By Professor Jay Dougherty
Recently there have been reports that the Tolkien estate has fired off cease and desist correspondence to Steve Hillard, the Texas-residing author of a self-published book called Mirkwood. Mirkwood is apparently a fictional work, perhaps Tolkienesque, in which J.R.R. Tolkien is a character. It appears that the gist of the assertions (which are reportedly asking that the book be enjoined and destroyed) is that it is an unauthorized commercial exploitation of Tolkien's name and likeness; in other words, a violation of his rights of publicity. This claim seems extremely weak, and it's surprising that it would even be asserted.

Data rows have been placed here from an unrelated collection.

DFT results

r2SCAN predicts that CoMg2Sn (space group P63/mmc, No. 194) ((0001) in-plane biaxial strain of -0.5%) has a strain perpendicular to the (0001) plane of 0.320 %. MACE-MPA-0 (machine-learned potential) gives MgSe6Zn5 (space group P3m1, No. 156) a formation energy from the elements of -0.81 eV/atom.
Calculated properties

Task: estimate the DFT-LDA result for ordered SnS0.2Se0.8 (100) (I4/mmm) (8.4 Å thick).
Answer: EA 3.9 eV

Q: What does DD-RSH-CAM give for a Cl-on-N substitution (site 3 of 3) in Y2C3N6 (C2/m) (doped with 8.33% chlorine)?
A: The calculated largest Eg near the Fermi energy is 5.461 eV and the calculated E_LUMO − E_HOMO is 5.461 eV.

Task: estimate the HSE06+D3(BJ) result for a two-dimensional (2D) nanosheet of ordered Hf0.5Zr0.5SeTe (Pm) (4 monolayers) (remark: doubtful: this k-mesh is coarse for a metal).
Answer: EA 4.9 eV

Q: What does DFT (PBEsol) give for Mn3Co2Te6 (R-3)?
A: The density is 7.989 g/cm³, the nearest-neighbor distance averaged over all atoms is 2.600 angstrom, the lattice constant a is 6.688 angstrom, the c-axis length is 16.87 angstrom, the average distance between Co and its 7 nearest neighbours is 2.621 angstrom and the average distance between Mn and its 7 nearest neighbours is 2.702 angstrom.

Task: estimate the MACE-MPA-0 (machine-learned potential) result for FeIr2Pd (R3m).
Answer: lowest zone-center optical phonon frequency (negative if imaginary) 66.55 cm⁻¹

Task: estimate the AM05 result for a Nb-on-Mo substitution in ZrMoZn4 (F-43m) (sublattice concentration 1/4).
Answer: density of states within about 0.4 eV of the Fermi energy 0.749 states/eV per atom

Task: estimate the DFT (PBEsol) result for the (101) surface of Sc2HfP2 (P4/mbm) (12.7 Å film).
Answer: specific surface energy 2.0 J m-2

Task: estimate the SOGGA result for AgTeF6 (P-31c).
Answer: density of states within about 0.4 eV of the Fermi energy 0.192 states/eV per atom

Task: estimate the DFT (PBEsol) result for ZnAl4GeN6 (Cm).
Answer: calculated largest Eg near the Fermi energy 2.811 eV and calculated E_LUMO − E_HOMO 2.811 eV

Task: estimate the r2SCAN meta-GGA result for a neutral O vacancy defect (next to 2 Ni and 1 Te) in Ag3Ni3TeO8 (C2/m) (relative to the pure elements, supercell of 30 atoms).
Answer: E_f 2.3 eV

Q: What does HSE06 hybrid DFT give for ZrTi2V6Mn3 (Immm)?
A: The density of states within about 0.4 eV of the Fermi energy is 0.656 states/eV per atom and the formation energy referenced to the Immm phases of TiV2Mn and ZrV2Mn is 3.322 meV/atom.

Task: estimate the HSE06 hybrid DFT result for Ba2Sr3CaO6 (C2).
Answer: volume per atom 18 Å³ per atom

Q: What does r2SCAN+D3(BJ)-ATM give for a neutral Mo-on-Na antisite in Na2MoF6 (P-31m) (relative to the pure elements, supercell of 27 atoms) (remark: doubtful: it includes the strain energy of another functional's geometry)?
A: The E_f is 3.4 eV.

Q: What does HSEsol give for Sr2Cu (101) (I4/mcm) (5.1 Å thick)?
A: The work function is 2.5 eV.

Task: estimate the SevenNet-0+D3(BJ) (machine-learned potential) result for Ga2SSeTe (Cm).
Answer: bulk modulus 41 GPa

Task: estimate the r2SCAN meta-GGA result for a neutral N vacancy (site 1 of 4) in In2GaAl3N6 (R3) (48-atom cell).
Answer: avg. 1NN radial relaxation around the defect (+ outward, − inward) 0.086 angstrom and maximum displacement of a host atom from its unrelaxed position 0.391 angstrom

Task: estimate the N12 result for Pd3InSn (C2/m).
Answer: density of states within about 0.2 eV of the Fermi energy 0.321 states/eV per atom

Task: estimate the N12 result for Co8Al3Si5 (P1) (remark: doubtful: it includes the strain energy of another functional's geometry).
Answer: formation energy referenced to the P213 phases of CoSi and CoAl -37.53 meV/atom

Q: What does HSE06 hybrid DFT give for a neutral Fe-on-Pd antisite (site 4 of 5) in TaFePd14 (P4/mmm) (32-atom simulation cell)?
A: The density of states within about 0.4 eV of the Fermi energy is 0.475 states/eV per atom, the spin polarization P close to the Fermi level is -16.47 %, the total spin magnetic moment of the cell is 12.55 μ_B and the largest local spin magnetic moment μ_spin is 3.817 μ_B.

Task: estimate the MACE-MPA-0 (machine-learned potential) result for HfTaSi (I4/mmm).
Answer: lowest zone-center optical phonon frequency (negative if imaginary) 89.58 cm⁻¹

Q: What does r2SCAN+D3(BJ) give for a sheet of VSb3Se8 (R-3m) (2 layers)?
A: The work function is 5.6 eV.

Q: What does PET-MAD-S 1.6 (machine-learned potential) give for a neutral Ag vacancy defect in Sc4Pt2PdAg (R-3m) (relative to the pure elements, supercell of 32 atoms)?
A: The E_f is 0.4 eV.

Task: estimate the r2SCAN meta-GGA result for Ru2TaVO8 (Imm2).
Answer: density of states within about 0.4 eV of the Fermi energy 0.427 states/eV per atom, Voigt–Reuss–Hill shear modulus 102.2 GPa, Hill Young's modulus EH 271.2 GPa, maximum phonon frequency at Γ (simulation cell) 784.6 cm⁻¹, ν (Hill average) 0.327 and polycrystalline P-wave velocity 7.338 km/s

Q: What does r2SCAN meta-GGA give for a neutral S vacancy defect (site 6 of 6) in ordered Hg0.5Zn0.5S (Pm) (relative to the pure elements, supercell of 24 atoms) (remark: doubtful)?
A: The E_f is 1.9 eV.

Task: estimate the DFT (PBEsol) result for an In-on-Cu substitution in L12 AuCu3 (Pm-3m) (doped with 8.33% indium).
Answer: density of states within about 0.4 eV of the Fermi energy 0.311 states/eV per atom

Q: What does DFT (PBEsol) give for a Si-on-Bi substitution in Ag4BiSb (F-43m) (sublattice concentration 1/4)?
A: The density of states within about 0.4 eV of the Fermi energy is 0.381 states/eV per atom.

Task: estimate the PBEsol+DMFT result for MnRuNiGa (110) (F-43m) (6.2 Å thick).
Answer: max. long-lived d moment (PM state) 3.825 μ_B and max. d-shell μ_inst 3.938 μ_B

Task: estimate the r2SCAN meta-GGA result for the (100) surface of Pd8Au (I4/mmm) (12.4 Å film).
Answer: work function 4.8 eV

Q: What does DFT-LDA give for a neutral Ga-on-Na antisite (12-fold site) in Na5GaGe2 (P21/m) (relative to the pure elements, supercell of 32 atoms) (remark: doubtful: it includes the strain energy of another functional's geometry)?
A: The E_f is 0.9 eV.

Q: What does HSE06 hybrid DFT give for a Ti-on-vanadium substitution in VW2B2 (P4/mbm) (sublattice concentration 1/6)?
A: The substitution energy E_sub is 0.0 eV.

Q: What does MACE-MPA-0 (machine-learned potential) give for Ti3CoIr2Rh3Al3 (Imm2) (remark: doubtful: it relaxed to a cell whose proportions differ from the given one's by over 8%)?
A: The heat of formation is -0.9 eV per atom.

Task: estimate the HISS result for V14PdIr (Pm-3m) (remark: doubtful: the average over energy may be far from the value at the Fermi level itself, and can even change the other way).
Answer: density of states within about 0.4 eV of the Fermi energy 0.797 states/eV per atom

First, the decisional law and many statutes have pretty clearly established that one doesn't have a property right in his or her life story. The same can be said as to fictional works including a "real" person as a character, at least if they are not held out as being true (and even the small line of cases drawing that line are questionable). Some plaintiffs have argued that a work that has nothing to do with the person whose persona is used becomes a "commercial exploitation" of that persona. But books, films, songs, works of art, etc. are not the same as T-shirts and coffee cups. They are works of expression--speech protected under the Constitution. (A football videogame is currently being challenged, in part on an assertion that it is just a product, not "speech." See my colleague Jennifer Rothman's recent post about oral argument in that case.) Courts in different jurisdictions have used various approaches to address tension between the relatively new right to control commercial uses of persona that are not false endorsements. Most of those approaches should favor almost any expressive use that is not an advertisement pure and simple, although one of them---the most antagonistic to freedom of expression---looks at the elusive "primary intent" of the expressive defendant. The "Mirkwood" book doesn't appear to be being held out as true, and appears to be highly expressive and "transformative" (one of the tests applied in this context). The Tolkien estate should lose on that basis.

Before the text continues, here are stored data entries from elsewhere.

Computed values

At the r2SCAN+U level, copper germanate (space group P21/c) shows a mean atomic volume of 10 Å^3/atom. As measured, CuGeO3 (Pmma) has a volume of 11.95 Å³/atom (diffraction).

At the r2SCAN meta-GGA level, OsRh3Be16Al4 intermetallic (space group P3m1) shows a bulk resistivity at room temperature of 21 μΩ-cm.

At the r2SCAN+U level, AlTi(BO3)2 (space group P2/c) shows a calculated minimum direct energy gap of 1.79 eV.

According to PBEsol, with HSE06's band energies, TlYTe2 (space group R-3m) (carriers: electrons) has an electron mobility along the highest-mobility axis (full matrix elements) of 41 cm²/Vs, a μe ⊥ c (tetragonal, trigonal or hexagonal) of 41 cm²/Vs, a μe ∥ c in a uniaxial crystal of 27 cm²/Vs, a weighted electron mobility of 180 cm²/Vs, an electron momentum scattering time of 18 fs and an abs(S) at ne = 10¹⁸ cm⁻³ (same model) of 590 uV/K.

At the phonons alone in r2SCAN, at 300 K level, Ti2CO (space group R-3m) shows a r2SCAN electron mean free path at 300 K of 6.0 nm.

At the r2SCAN meta-GGA level, NaBa4Be2Zr2B6O18Cl3 (space group P42nm) shows a mean atomic volume of 15 Å^3/atom.

According to HSE06 hybrid DFT, silver bismuth titanium oxide (AgBiTi2O6) (space group R3) has a calculated minimum direct energy gap of 3.92 eV, a calculated band gap with SOC of 3.51 eV, a D_calc of 7.07 g/cc and a ΔE vs. competing phases of 62 meV per atom.

According to Boltzmann equation in r2SCAN, rutile hafnium dioxide (space group P42/mnm) (temperature: 300) has a r2SCAN BTE lattice thermal conductivity at 300 K, averaged over x, y and z of 26.39 W/m·K, a lattice thermal conductivity along the least conductive direction at 300 K (r2SCAN) of 22.4 W/m·K, an anisotropy factor κ_lat(max)/κ_lat(min) at T = 300 K from the BTE with the r2SCAN meta-GGA of 1.54, a mean relative phonon linewidth at 300 K (BTE, r2SCAN) of 1.43 % and a wave-like tunneling fraction of the lattice thermal conductivity at 300 K from the Boltzmann transport equation with r2SCAN of 0.80 %. Experiment gives HfO2 (monoclinic, P21/c) a thermal conductivity of 1.14 W/(m K).

At the HSE06, on the structure from r2SCAN, of the electrons alone, at long wavelengths level, BaZnCl2F2 (space group Cmc21) shows an optical birefringence from the HSE06 hybrid functional of 0.056 and a refractive index from the HSE06 hybrid functional of 1.682.

At the r2SCAN meta-GGA level, TiNb3 intermetallic (space group R-3m) shows a mean atomic volume of 18 Å^3/atom.

At the r2SCAN meta-GGA level, vanadium digermanide (space group P6222) shows a B0 of 145 GPa.

According to r2SCAN+rVV10, Cs5OsTa4OF29 (space group P1) has a formation energy from the elements of -3.3 eV/atom.

At the r2SCAN+rVV10 level, lanthanum titanium nitride (LaTiN2) (space group P4/nmm) shows a net magnetic moment μ of 0.0 Bohr magnetons per atom.

At the HSE06 hybrid DFT level, dichromium trisulfide (space group R-3c) (temperature: 300) (remark: without scattering by spins) shows a κL along the highest-κL direction (BTE, HSE06, 300 K) of 33.20 W/m·K, an isotopically pure mean κL at 300 K (HSE06, BTE) of 28.69 W/m·K, an a-axis lattice thermal conductivity at 300 K (BTE, HSE06) of 25.26 W/m·K, a κ_lat along the b axis at 300 K from the phonon Boltzmann equation in HSE06 of 25.26 W/m·K and a phonon thermal conductivity along c at 300 K from Boltzmann transport calculations with the HSE06 hybrid functional of 33.20 W/m·K. In experiments on Cr2S3 (phase not stated), the thermal conductivity is 2.43 W/(m K).

At the r2SCAN meta-GGA level, lithium nickel oxide (LiNi4O5) (space group C2/m) (remark: the magnetic order is undecided) shows a net magnetic moment μ of 0.1 Bohr magnetons per atom.

According to HSE06 hybrid DFT, wurtzite beryllia (temperature: 300) has a κL along the highest-κL direction (BTE, HSE06, 300 K) of 392.23 W/m·K, an isotopically pure mean κL at 300 K (HSE06, BTE) of 396.40 W/m·K, a 4ph share of the total scattering rate of heat-carrying phonons at 300 K (HSE06 phonon BTE) of 5.0 %, a phonon mean free path at 50% cumulative lattice thermal conductivity at 300 K (BTE, HSE06) of 105.1 nm, an a-axis lattice thermal conductivity at 300 K (BTE, HSE06) of 392.23 W/m·K and a κ_lat along the b axis at 300 K from the phonon Boltzmann equation in HSE06 of 392.23 W/m·K. In the lab, it shows a thermal conductivity of 370 W/(m K) (bromellite, in the basal plane).

According to derived from first-order quasi-harmonic phonons in HSE06 (with r2SCAN's k-mesh correction), wurtzite-derived zinc silicon nitride has a relaxation strength for thermoelastic damping at 300 K from HSE06 of 3.65 parts per thousand.

At the GGA-PBEsol level, Rh7Ag2In8 intermetallic (space group I4/mmm) shows a formation energy from the elements of -0.4 eV/atom.

At the r2SCAN+rVV10 level, GeW2S6 (space group P-3m1) shows a formation energy from the elements of -0.7 eV/atom.

According to r2SCAN+rVV10, SeO2 (space group Ama2) has a mean atomic volume of 14 Å^3/atom. When SeO2 (P42/mbc) is measured, the volume is 14.58 Å³/atom (139 K, diffraction).

According to r2SCAN+rVV10, ordered RbBr0.5Cl2.5 (10-14) (space group R-3m) has a surface energy σ of 0.2 J m-2.

According to r2SCAN meta-GGA, lithium tungsten oxide (space group P2/c) has a mean atomic volume of 11 Å^3/atom. Experiment gives Li2WO4 (C2/c) a volume of 10.36 Å³/atom (diffraction).

According to r2SCAN meta-GGA, potassium copper cadmium telluride (KCuCdTe2) (space group Pnma) has a calculated bandgap of 0.7 eV.

According to r2SCAN+U, Pt2TiO6 (space group P42/mnm) (temperature: 300) has a r2SCAN+U Boltzmann-transport lattice thermal conductivity κl along the highest-κ direction at 300 K of 36.34 W/m·K, a directionally averaged isotopically pure lattice thermal conductivity κ_lat at 300 K from the Boltzmann transport equation with r²SCAN+U of 30.26 W/m·K, a 4-phonon to total scattering rate ratio τ_4ph⁻¹/τ_tot⁻¹ for heat-carrying modes (phonon BTE, r2SCAN+U, 300 K) of 3.5 %, a r2SCAN+U BTE phonon MFP at 50% thermal conductivity accumulation at 300 K of 85.5 nm, a κL along a at 300 K (BTE, r2SCAN+U) of 26.68 W/m·K and a r2SCAN+U phonon thermal conductivity in the b direction at 300 K from the Boltzmann transport equation of 26.68 W/m·K.

According to r2SCAN meta-GGA, lanthanum indium oxide (La2InO2) (space group I4/mmm) has a net magnetic moment μ of 0.0 Bohr magnetons per atom.

According to r2SCAN meta-GGA, Mo3N2 (space group P63/mmc) has a net magnetic moment μ of 0.0 Bohr magnetons per atom.

According to r2SCAN meta-GGA, the (010) surface of VNiPt2 (space group Pmmn) (no spin) has a surface energy σ of 2.1 J m-2.

According to Boltzmann equation in PET-MAD, on a structure that the potential relaxed and DFT didn't, GaB4N5 (space group P3) (temperature: 300, grain: 20) has an orientationally averaged lattice thermal conductivity κ_lat with grain-boundary scattering (d = 20 nm, T = 300 K, ML potential, BTE) of 9.92 W/m·K.

According to r2SCAN with independent particles and HSE06's gap, Cr2O4F (space group C2/c) (gap: HSE06, wavelength: 193, thickness: 500) has a variation of the optical absorption onset with polarisation of 0.22 eV, an absorption coefficient at 193 nm of 77.13 per μm, a theoretical maximum solar cell efficiency for a film 500 nm thick of 3.7 %, an IPA optical dielectric constant of 5.00 and an Abbe number (νd) of 9.4.

At the a photodiode's simulation (drift-diffusion, with HSE06's gap and AMSET on r2SCAN's bands) level, Th5SnO12 (space group Pca21) (wavelength: 248, thickness: 2000, diameter: 80, bias: 5, gap: HSE06, bands: semilocal) shows a bandwidth (BW) as a photodiode of 3.32 GHz, a QE at 248 nm of 99 %, an efficiency-bandwidth product of 3.30 GHz and a saturation current density J_sat of 687.7 A/cm².

At the r2SCAN meta-GGA level, rhenium rhodium boride (Re2RhB) (space group Cmcm) shows a D_calc of 16.55 g/cc, a ΔE vs. competing phases of 122 meV per atom, a cohesive energy of the solid of 6.85 eV/atom and an electronic DOS g(EF) of 0.63 per eV per atom.

According to r2SCAN meta-GGA, Lu2Sc2SiBiTe2 (01-18) (space group R-3m) has a surface energy σ of 0.6 J m-2.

But their claim is weak for at least two other reasons. First, many states' laws, especially covering a right of publicity after the death of the person portrayed, expressly exclude from liability speech works such as books or films. In fact, if the estate were to assert the application of Texas law to this dispute, that law has such an exclusion: "A person may use a deceased individual's name, voice, signature, or likeness in: (1) a play, book, film..." Texas Property Code Section 26.012. But the dispute may not even have to reach that clear defense. The majority rule as to whether the right of publicity survives death is to look to the law of the state of domicile at the time of death of the celebrity. Mr. Tolkien lived in England when he passed away in 1973 (long before the descendible right of publicity was officially recognized in most states). England does not recognize a right of publicity, let alone a descendible one that survives death. See, e.g., Cairns v. Franklin Mint, 292 F.3d 1139 (9th Cir., 2002) (Princess Diana domiciled in England at time of death--no right of publicity claim under California deceased celebrity statute) (note that decision also affirmed a $2 million+ award of attorneys' fees to the defendant). Hence, a Texas court, if this dispute were to get that far, should toss this claim out at an early stage on a similar basis, too.
We all love Tolkien and his imaginative books. I loved the books and the films, and can't wait for the new The Hobbit films, in production now. I happily pay for them, and will continue to do so. He was a genius, and his heirs deserve to benefit from that. But he is also iconic and forever intertwined with certain types of fantasy literature. That he is now a character is such a work should be celebrated--not threatened with Sauronian attacks and destruction!